Work through the entries below and show every line in which "origin" is found.

MATERIALS PROVIDED:
════
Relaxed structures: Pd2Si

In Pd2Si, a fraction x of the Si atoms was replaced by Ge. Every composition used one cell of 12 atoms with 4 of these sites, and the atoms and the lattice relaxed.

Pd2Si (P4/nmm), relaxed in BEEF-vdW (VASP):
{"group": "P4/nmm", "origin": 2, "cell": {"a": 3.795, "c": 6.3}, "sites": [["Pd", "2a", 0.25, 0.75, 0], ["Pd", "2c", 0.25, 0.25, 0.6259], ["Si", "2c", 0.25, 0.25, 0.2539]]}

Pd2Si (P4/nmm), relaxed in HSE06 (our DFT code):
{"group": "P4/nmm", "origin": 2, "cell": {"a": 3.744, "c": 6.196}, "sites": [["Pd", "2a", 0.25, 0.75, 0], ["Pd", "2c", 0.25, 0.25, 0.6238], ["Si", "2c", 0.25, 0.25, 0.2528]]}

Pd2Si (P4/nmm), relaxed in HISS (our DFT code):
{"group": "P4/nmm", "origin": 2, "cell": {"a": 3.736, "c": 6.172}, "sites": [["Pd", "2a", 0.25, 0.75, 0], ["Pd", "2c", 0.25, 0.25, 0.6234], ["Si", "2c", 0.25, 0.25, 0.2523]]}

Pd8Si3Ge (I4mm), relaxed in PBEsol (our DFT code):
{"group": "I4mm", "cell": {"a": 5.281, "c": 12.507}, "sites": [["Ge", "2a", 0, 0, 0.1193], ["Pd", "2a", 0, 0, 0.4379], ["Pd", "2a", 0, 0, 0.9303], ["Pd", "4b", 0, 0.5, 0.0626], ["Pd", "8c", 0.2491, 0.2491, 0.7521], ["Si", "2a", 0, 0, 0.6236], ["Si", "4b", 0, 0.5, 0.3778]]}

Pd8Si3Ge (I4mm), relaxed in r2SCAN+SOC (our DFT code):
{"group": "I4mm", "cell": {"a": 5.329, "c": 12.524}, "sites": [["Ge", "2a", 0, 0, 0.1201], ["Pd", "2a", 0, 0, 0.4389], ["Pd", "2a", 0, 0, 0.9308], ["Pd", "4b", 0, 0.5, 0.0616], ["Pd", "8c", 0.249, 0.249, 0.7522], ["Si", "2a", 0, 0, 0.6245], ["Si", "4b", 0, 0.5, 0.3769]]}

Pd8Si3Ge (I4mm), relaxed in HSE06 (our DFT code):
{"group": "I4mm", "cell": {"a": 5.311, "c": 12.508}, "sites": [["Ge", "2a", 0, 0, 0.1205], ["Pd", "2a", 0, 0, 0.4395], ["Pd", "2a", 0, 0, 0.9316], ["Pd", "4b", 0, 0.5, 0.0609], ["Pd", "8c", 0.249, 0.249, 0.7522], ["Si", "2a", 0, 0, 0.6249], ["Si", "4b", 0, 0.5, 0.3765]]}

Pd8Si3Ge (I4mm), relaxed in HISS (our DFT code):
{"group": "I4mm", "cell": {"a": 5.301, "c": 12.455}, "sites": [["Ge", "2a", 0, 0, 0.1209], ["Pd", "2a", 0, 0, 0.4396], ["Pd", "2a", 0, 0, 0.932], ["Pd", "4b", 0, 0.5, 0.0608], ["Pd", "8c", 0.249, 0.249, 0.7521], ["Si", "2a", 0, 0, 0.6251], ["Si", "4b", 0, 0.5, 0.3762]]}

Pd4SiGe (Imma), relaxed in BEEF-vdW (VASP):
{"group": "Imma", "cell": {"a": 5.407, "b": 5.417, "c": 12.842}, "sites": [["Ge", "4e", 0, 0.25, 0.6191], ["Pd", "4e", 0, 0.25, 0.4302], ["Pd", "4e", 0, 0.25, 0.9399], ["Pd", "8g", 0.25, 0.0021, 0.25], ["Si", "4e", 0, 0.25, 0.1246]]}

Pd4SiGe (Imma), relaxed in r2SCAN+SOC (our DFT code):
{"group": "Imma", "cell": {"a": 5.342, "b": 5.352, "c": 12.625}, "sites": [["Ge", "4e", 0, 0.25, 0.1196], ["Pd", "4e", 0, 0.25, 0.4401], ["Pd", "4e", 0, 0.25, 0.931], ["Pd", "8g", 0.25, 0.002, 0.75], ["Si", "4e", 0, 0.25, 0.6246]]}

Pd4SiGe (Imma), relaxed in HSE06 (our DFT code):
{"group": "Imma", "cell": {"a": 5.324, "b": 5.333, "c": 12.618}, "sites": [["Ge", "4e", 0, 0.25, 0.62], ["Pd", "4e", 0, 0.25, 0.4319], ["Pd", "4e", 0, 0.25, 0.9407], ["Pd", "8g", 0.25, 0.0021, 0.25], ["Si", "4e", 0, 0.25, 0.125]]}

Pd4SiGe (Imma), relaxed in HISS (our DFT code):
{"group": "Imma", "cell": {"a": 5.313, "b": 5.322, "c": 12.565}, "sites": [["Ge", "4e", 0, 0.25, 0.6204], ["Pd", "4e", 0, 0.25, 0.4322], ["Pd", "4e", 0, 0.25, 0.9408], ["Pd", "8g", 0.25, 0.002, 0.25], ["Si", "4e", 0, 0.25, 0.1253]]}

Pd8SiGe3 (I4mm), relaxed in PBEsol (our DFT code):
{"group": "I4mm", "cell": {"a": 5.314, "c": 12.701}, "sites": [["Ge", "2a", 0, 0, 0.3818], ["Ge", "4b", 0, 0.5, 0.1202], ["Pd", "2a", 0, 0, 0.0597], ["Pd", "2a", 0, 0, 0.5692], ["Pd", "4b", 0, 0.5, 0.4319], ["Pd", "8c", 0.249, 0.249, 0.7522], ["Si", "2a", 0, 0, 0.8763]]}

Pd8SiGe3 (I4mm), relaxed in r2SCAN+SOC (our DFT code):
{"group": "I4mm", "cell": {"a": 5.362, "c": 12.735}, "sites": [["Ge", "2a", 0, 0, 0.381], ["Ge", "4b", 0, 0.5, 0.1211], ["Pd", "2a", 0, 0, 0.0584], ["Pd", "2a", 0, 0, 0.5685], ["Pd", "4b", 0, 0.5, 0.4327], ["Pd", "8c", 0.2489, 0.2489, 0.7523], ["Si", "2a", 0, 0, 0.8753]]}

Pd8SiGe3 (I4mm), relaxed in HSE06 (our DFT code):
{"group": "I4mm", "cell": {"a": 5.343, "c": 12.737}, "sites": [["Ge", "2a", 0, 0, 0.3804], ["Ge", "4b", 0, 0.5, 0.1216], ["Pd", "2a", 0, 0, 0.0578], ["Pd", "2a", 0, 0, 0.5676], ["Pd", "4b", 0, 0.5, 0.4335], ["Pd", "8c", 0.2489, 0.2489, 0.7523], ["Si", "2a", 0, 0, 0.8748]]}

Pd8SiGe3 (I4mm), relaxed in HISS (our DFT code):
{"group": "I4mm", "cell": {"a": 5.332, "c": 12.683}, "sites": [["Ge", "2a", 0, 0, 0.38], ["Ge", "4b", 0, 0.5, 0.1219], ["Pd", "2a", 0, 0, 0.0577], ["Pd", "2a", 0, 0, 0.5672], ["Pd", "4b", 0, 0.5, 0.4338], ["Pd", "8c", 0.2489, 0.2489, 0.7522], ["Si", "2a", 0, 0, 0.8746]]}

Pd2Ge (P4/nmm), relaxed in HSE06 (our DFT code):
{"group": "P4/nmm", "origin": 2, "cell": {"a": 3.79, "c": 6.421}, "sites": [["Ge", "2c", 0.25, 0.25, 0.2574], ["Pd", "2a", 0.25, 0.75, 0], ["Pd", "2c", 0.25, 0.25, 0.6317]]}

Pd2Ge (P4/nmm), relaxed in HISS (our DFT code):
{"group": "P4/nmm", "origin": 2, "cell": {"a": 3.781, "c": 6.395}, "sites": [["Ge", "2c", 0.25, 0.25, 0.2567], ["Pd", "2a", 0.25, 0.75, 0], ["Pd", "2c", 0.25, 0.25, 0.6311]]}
════
OUTPUT:
{"group": "P4/nmm", "origin": 2, "cell": {"a": 3.795, "c": 6.3}, "sites": [["Pd", "2a", 0.25, 0.75, 0], ["Pd", "2c", 0.25, 0.25, 0.6259], ["Si", "2c", 0.25, 0.25, 0.2539]]}
{"group": "P4/nmm", "origin": 2, "cell": {"a": 3.744, "c": 6.196}, "sites": [["Pd", "2a", 0.25, 0.75, 0], ["Pd", "2c", 0.25, 0.25, 0.6238], ["Si", "2c", 0.25, 0.25, 0.2528]]}
{"group": "P4/nmm", "origin": 2, "cell": {"a": 3.736, "c": 6.172}, "sites": [["Pd", "2a", 0.25, 0.75, 0], ["Pd", "2c", 0.25, 0.25, 0.6234], ["Si", "2c", 0.25, 0.25, 0.2523]]}
{"group": "P4/nmm", "origin": 2, "cell": {"a": 3.79, "c": 6.421}, "sites": [["Ge", "2c", 0.25, 0.25, 0.2574], ["Pd", "2a", 0.25, 0.75, 0], ["Pd", "2c", 0.25, 0.25, 0.6317]]}
{"group": "P4/nmm", "origin": 2, "cell": {"a": 3.781, "c": 6.395}, "sites": [["Ge", "2c", 0.25, 0.25, 0.2567], ["Pd", "2a", 0.25, 0.75, 0], ["Pd", "2c", 0.25, 0.25, 0.6311]]}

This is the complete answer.